__Work instructions__: Return every record in full. Match each one exactly.

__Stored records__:

First-principles data

Experimentally, Ag2Se (P212121) has a volume of 19.86 Å³/atom (290 K, diffraction). Within r2SCAN, cubic silver selenide (Ag2Se) (Pn-3m, #224) is found to have a volume of 30 Å³ per atom. Li2PbSi (F-43m) was studied in rSCAN, where its volume equals 21 Å³ per atom. Within PET-MAD-S 1.6 (machine-learned potential), TiNbRh6Ga4 (Cmmm) is found to have a lowest optical phonon at the zone centre (negative if imaginary) of 67.65 cm⁻¹. trigonal PtPdTe3Se (P3m1, #156) was studied in HSE12s, where its density of states within about 0.2 eV of the Fermi level equals 0.296 states/eV per atom.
W2Nb5Ta5 in C2/m, #12 was studied in r2SCAN, where its absorption of a small sphere in water (400 to 700 nm) equals 13 μm²/μm³ and its absorption of a small sphere in water (700 to 1350 nm) equals 5.0 μm²/μm³.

Task: estimate the HSE06 result for RhCuAl4 [R-3m] (remark: doubtful: it includes the strain energy of another functional's geometry).
Answer: energy of formation -0.51 eV per atom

__Problem solution__:
First-principles data

Experimentally, Ag2Se (P212121) has a volume of 19.86 Å³/atom (290 K, diffraction). Within r2SCAN, cubic silver selenide (Ag2Se) (Pn-3m, #224) is found to have a volume of 30 Å³ per atom. Li2PbSi (F-43m) was studied in rSCAN, where its volume equals 21 Å³ per atom. Within PET-MAD-S 1.6 (machine-learned potential), TiNbRh6Ga4 (Cmmm) is found to have a lowest optical phonon at the zone centre (negative if imaginary) of 67.65 cm⁻¹. trigonal PtPdTe3Se (P3m1, #156) was studied in HSE12s, where its density of states within about 0.2 eV of the Fermi level equals 0.296 states/eV per atom.
W2Nb5Ta5 in C2/m, #12 was studied in r2SCAN, where its absorption of a small sphere in water (400 to 700 nm) equals 13 μm²/μm³ and its absorption of a small sphere in water (700 to 1350 nm) equals 5.0 μm²/μm³.

Task: estimate the HSE06 result for RhCuAl4 [R-3m] (remark: doubtful: it includes the strain energy of another functional's geometry).
Answer: energy of formation -0.51 eV per atom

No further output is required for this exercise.